In addition to the Qianhai Cooperation Zone, Shenzhen and Hong Kong have recently approved the Lok Ma Chau Loop, which will deepen integration of the two cities as well as displacing one of the few remaining nesting places for Black Face Spoonbills (黑面琵鹭) in the area. Also like Qianhai, the Loop was proposed a few years back, but only reached fruition as part of Shenzhen’s Thirtieth Year Anniversay. Three points.
First, the Loop is interesting both as a way of expanding usable land in and near Shenzhen’s Futian District CBD and as a strategy for developing an underdeveloped area of the New Territories. Indeed, the Loop points to shift balances in the region because back in the day, Shenzhen relied on the Central Government to negotiate with Hong Kong. Moreover, this balance has resulted from the increasing economic wealth of the Delta, which in many ways is more easily (if not more confidently) accessed from Shenzhen precisely because Hong Kong remains closed to Mainland Chinese in significant ways.

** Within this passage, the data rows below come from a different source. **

First-principles data

With DFT (r2SCAN), we obtain for Sr3MgPd3 (space group Cmcm) a lattice parameter along the a axis of 4.449 angstrom, a lattice parameter b of 11.30 angstrom, a unit-cell edge length c of 14.61 angstrom, a density ρ of 5.487 g/cc, an average nearest-neighbor distance of 2.914 angstrom and a mean bond length at the Mg site for 4-fold coordination of 2.691 angstrom.
With hybrid DFT (HSE06), we obtain for Sr2Ag2ZrSe3S2 (space group C2/m) a mean bond length at the S site for 2-fold coordination of 2.637 angstrom and a mean bond length at the Se site for 2-fold coordination of 2.627 angstrom.
Calculations on a neutral As-on-In antisite defect (As_In) (next to 4 P) in As3Ga5In3P5 (space group Pmm2) (32-atom cell) with DD-r2SCANH yield a calculated largest energy gap near the Fermi level of 0.757 eV and a calculated ε(lowest unoccupied) − ε(highest occupied) of 0.757 eV.
Calculations on a neutral Ga vacancy (V_Ga) in GaNi4SbZr2 (space group P-3m1) (32-atom cell) with DFT (LDA) yield a near-Fermi-level density of states (DOS, window half-width ≈ 0.4 eV) of 0.633 states/eV per atom.
Calculations on a neutral Ir self-interstitial (Ir_i) in Al5Ir (space group I4/mcm) (48-atom cell) with rev-vdW-DF2 yield a near-Fermi-level density of states (DOS, window half-width ≈ 0.4 eV) of 0.282 states/eV per atom.
With MS-PBEl, we obtain for As2CaSb2Sr7 (space group Immm) (close pair) a near-Fermi-level density of states (DOS, window half-width ≈ 0.4 eV) of 0.460 states/eV per atom.
Calculations on a (100)-cut slab of CGe2Mo2Y2 (about 9 Å thick (on the ordered crystal's own axes), with Nb for the outermost Mo) with DFT (PBEsol) yield a near-Fermi-level density of states (DOS, window half-width ≈ 0.2 eV) of 0.662 states/eV per atom.
Calculations on AlCuPt (space group P-3m1) with MACE-MPA-0 (machine-learned potential) yield a cell volume per atom of 13.9 Å³/atom.
With hybrid DFT (HSE06), we obtain for Hg3MgTe5Zn(11-20) surface (space group R3m) (4.5 Å film) a calculated E_g^dir of 2.379 eV.
Calculations on Pd substituting for Pt in PtAg2Cu3 (space group Cm) (1 in 9) with DFT (PBEsol) yield a near-Fermi-level density of states (DOS, window half-width ≈ 0.4 eV) of 0.326 states/eV per atom.
Calculations on the (100) surface of Hf2RuAu6 (space group C2/m) (12.0 Å film) with BLYP yield a near-Fermi-level density of states (DOS, window half-width ≈ 0.2 eV) of 0.465 states/eV per atom.
With DFT (PBEsol), we obtain for a two-dimensional (2D) nanosheet of SSb4Te5 (space group Cm) (1 layer) (remark: doubtful: it includes the strain energy of another functional's geometry) an enthalpy of formation of -0.10 eV/atom.
Calculations on Br2GeI2Rb2(0 0 1) surface (space group I4/mmm) (9.1 Å film) with hybrid DFT (HSE06) yield a CBM depth below vacuum of 3.30 eV.
Calculations on Sc3CAs (space group Cmcm) with r2SCAN+SOC (remark: doubtful: it includes the strain energy of another functional's geometry) yield an enthalpy of formation of -1.06 eV/atom.
With hybrid DFT (HSE06), we obtain for Mg4NbPd5(1 1 0) surface (space group P4/mmm) (8.3 Å film) a near-Fermi-level density of states (DOS, window half-width ≈ 0.2 eV) of 0.422 states/eV per atom.
Calculations on MoV8(1 0 1) surface (space group I4/mmm) (8.5 Å film) with N12 yield a calculated energy gap of 0.00 eV.
Calculations on AlAs2In2N(1 0 0) surface (space group I-4m2) (7.9 Å film) with r2SCAN+D3(BJ) yield a surface energy of 0.85 J/m2.
With HSE12s, we obtain for a neutral Ge vacancy (V_Ge) in Ge2Si6TaTi3 (space group C222) (24-atom cell) a near-Fermi-level density of states (DOS, window half-width ≈ 0.4 eV) of 0.330 states/eV per atom.
With hybrid DFT (HSE06), we obtain for C7Hf5Ta2 (space group P-1) a near-Fermi-level density of states (DOS, window half-width ≈ 0.4 eV) of 0.158 states/eV per atom.
Calculations on Cs3O4Pt(1 0 0) surface (space group I4/mmm) (13.5 Å film) with hybrid DFT (HSE06) yield a calculated energy gap of 0.00 eV.
Calculations on Al6Ni3Pt (space group P3m1) with EAM (force field) yield a VRH shear modulus G of 11.37 GPa, an isotropic Young's modulus in the Voigt–Reuss–Hill (VRH) scheme of 32.59 GPa, a second-order elastic constant C11 of 103.3 GPa, a second-order elastic constant C12 of 95.28 GPa, a second-order elastic constant C13 of 54.37 GPa and a second-order elastic constant C33 of 122.1 GPa.
With DFT (r2SCAN), we obtain for the (110) surface of LaYRuPd (space group F-43m) (4.9 Å film) a calculated energy gap of 0.00 eV.
With DFT (r2SCAN), we obtain for Au5GeZn4 (space group P4/mmm) a lattice parameter along the a axis of 3.222 angstrom and a unit-cell edge length c of 15.57 angstrom.
Calculations on Al2Co2Ni3(1 1 0) surface (space group C2/m) (9.8 Å film) with DFT (r2SCAN) (remark: doubtful: it includes the strain energy of another functional's geometry) yield a surface energy of 2.45 J/m2.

Second, the question of environmental protection continues to vex any and all attempts to intensify Shen Kong. The area has remained undeveloped for historic reasons. The Sino-British border was the Shenzhen River, which has shifted it’s course over the past 100 years with the result that the land belongs to Shenzhen but it falls under Hong Kong administration. Upside to the confusion? It has provided land for waterfowl to nest and breed. China is currently attempting to create low carbon development strategies and the Loop will be the first attempt for cross border collaboration. On that note, however, as Taiwan is actively trying to protect Black Face Spoonbills, Shenzhen might have considered another type of bi-city collaboration.
Third, the fact that Shenzhen continues to make key economic decisions as part of political commemoration reminds us of the extent to which development is not simply a matter of win-win negotiation. Instead, economic development and strategy express social values and ideals and hence should be evaluated in more terms than simply economic benefits per carbon emission. More starkly to the point: once there are no more nesting places for spoonbills in Shenzhen, then however low the emission to productivity ratio goes, we still end up with no spoonbill chicks.